DANNY GHITIS/Special to The Sun
Andre and Yulia Strekalov are from Russia, a country whose cuisine is peppered with canned fish, pickled vegetables, smoked meats, fragrant cheeses, robust wines, icy vodkas and red and black caviar.
But most of these could not be readily found in Gainesville. Without driving long distances, the Muskovites couldn't find their favorite foods, including luscious dark chocolate. They had to ask friends to bring some back from a trip to their homeland.
Neither could the resident Polish people find their pates, nor the Hungarians their salami, nor, for that matter, Yugoslavians their beloved fruit juices.
The Strekalovs perceived a need, and they met it by opening late last year World Food Market, a Russian food and European delicatessen catering to Old World taste buds.
"Gainesville has so many international residents," Andre said. "It's such a diversified population, with many Russian and Eastern and Western European people.
The store in Glenwood Plaza off NW Second Street and 23rd Avenue is stocked with more than 750 different items, not including books and newspapers. Refrigerators house European style cottage cheese similar to German quark, a fermented milk called kefir and a lot of pickled herring.

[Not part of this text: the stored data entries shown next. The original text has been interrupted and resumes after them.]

Relaxed structures: Mo3Al

In Mo3Al, one Al atom in 8 was replaced by Ga or Hg. All runs used one cell of 32 atoms, in which the atoms and the lattice relaxed.

Ga substituting for Al in Mo3Al (Pm-3n), 1 in 8, relaxed in PBEsol (VASP):
{"group": "Im-3", "cell": {"a": 9.844}, "sites": [["Al", "6b", 0, 0, 0.5], ["Al", "8c", 0.25, 0.25, 0.25], ["Ga", "2a", 0, 0, 0], ["Mo", "24g", 0, 0.25, 0.1251], ["Mo", "24g", 0, 0.2503, 0.3751]]}

Hg substituting for Al in Mo3Al (Pm-3n), 1 in 8, relaxed in PBEsol (VASP):
{"group": "Im-3", "cell": {"a": 9.882}, "sites": [["Al", "6b", 0, 0, 0.5], ["Al", "8c", 0.25, 0.25, 0.25], ["Hg", "2a", 0, 0, 0], ["Mo", "24g", 0, 0.2505, 0.3753], ["Mo", "24g", 0, 0.2548, 0.1263]]}

Relaxed structures from a DFT study of the gas-phase insertion SiH2I2 + SiH2 → SiH3SiHI2

They can include metastable forms and fragments. Learned potentials proposed many of the starting structures.

The reactants' complex (4 H, 2 I and 2 Si atoms, singlet), relaxed in ωB97X-D3(BJ):
8
pbc="F F F"
I 0.79 0.815 1.35
Si 0.146 0.804 -1.016
H -1.319 0.843 -1.1
H 0.853 -0.295 -1.686
I 0.984 2.888 -1.957
Si -0.55 -1.482 0.838
H -1.43 -1.277 2.051
H 0.526 -2.298 1.52

Relaxed surfaces of As2Se3 (Pnma)

Miller indices refer to the conventional cell with roughly a = 11.8 Å, b = 3.8 Å, c = 11.2 Å. A slab's termination, or an adsorbate's site, needn't be the most stable one. Unless it was free, the lattice is the bulk crystal's, which may come from another functional.

A (100) slab (8 As and 12 Se atoms), relaxed in r2SCAN+D4:
20
Lattice="3.7092 0 0 0 11.512 0 0 0 24.6838" pbc="T T F"
Se 2.782 9.413 6.98
Se 0.927 6.374 7.631
As 0.927 11.024 7.94
As 2.782 7.632 8.669
Se 2.782 1.461 8.804
As 0.927 3.737 10.045
Se 0.927 10.107 10.125
Se 2.782 5.141 10.921
As 2.782 0.487 10.973
Se 0.927 2.184 11.896
Se 2.782 7.939 12.788
As 0.927 6.243 13.711
Se 0.927 10.897 13.763
Se 2.782 4.351 14.559
As 2.782 9.493 14.638
Se 0.927 7.217 15.88
As 0.927 1.876 16.015
As 2.782 5.268 16.743
Se 2.782 0.618 17.053
Se 0.927 3.657 17.704

A (101) slab (16 As and 24 Se atoms), relaxed in r2SCAN+D4 with the first 22 atoms held:
40
Lattice="3.7092 0 0 0 16.4813 0 0 0 31.629" pbc="T T F"
Se 2.782 11.085 11.521
Se 0.927 4.597 11.87
Se 2.782 1.063 12.243
As 2.782 6.429 12.434
As 2.782 15.309 13.089
Se 0.927 8.353 13.17
As 2.782 10.912 13.937
Se 0.927 12.526 14.254
As 0.927 1.767 14.82
Se 0.927 15.829 14.934
Se 0.927 5.197 15.188
Se 2.782 2.045 16.441
Se 2.782 7.894 16.695
As 2.782 5.475 16.809
Se 2.782 11.197 17.375
As 0.927 12.811 17.692
As 0.927 8.414 18.54
Se 2.782 15.37 18.459
As 0.927 0.813 19.195
Se 0.927 6.179 19.386
Se 2.782 2.645 19.759
Se 0.927 12.638 20.108
Se 0.927 13.184 7.229
Se 2.782 16.137 8.471
As 2.782 13.714 8.761
Se 2.782 3.197 9.006
As 0.927 4.767 9.458
Se 2.782 7.328 10.228
As 0.927 0.285 10.264
As 0.927 9.257 10.97
Se 0.927 14.579 11.222
Se 2.782 9.144 20.407
As 2.782 14.466 20.659
As 2.782 6.957 21.365
Se 0.927 16.396 21.401
As 2.782 2.475 22.171
Se 0.927 4.045 22.623
As 0.927 10.01 22.868
Se 0.927 7.586 23.158
Se 2.782 10.539 24.4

Every week a shipment of heavy bread comes in from a baker in New York City. Cold cuts including bolognas, sausages and crackly skinned wurst fill a cooler. There are nearly 20 different types of cheese, many low-sodium, Andre said. Condiments such as mustard and horseradish line shelves along with guilder rose juice, Ukrainian beer and Moldovan and Georgian wines. There are blintzes with sour cherries, real Russian ice cream and huge wafer cookies.
Other cultures can find key ingredients for meals, Andre said. Italians can find bruschetta and Sicilians caponata, "and Asians - they buy cold smoked mackerel," he said.
The Strekalovs have a large book in which they write special requests and try to fill them.
"A third of what we have now on hand is special order," he said.
Recently they were searching for a special sheep cheese called kashkaval for a Bulgarian customer.
Yulia, 25, was raised in Moscow but has lived all over Europe and can understand German, Polish and other European languages, at least enough for her to decipher what a foreign customer is looking for. Andre, 35, has lived in Gainesville for 15 years and, among other things, has sold cars.
"For some, this (shop) is a relief, to find something from home. For others, if they've never been farther than North Carolina, this is something to experience," Yulia said.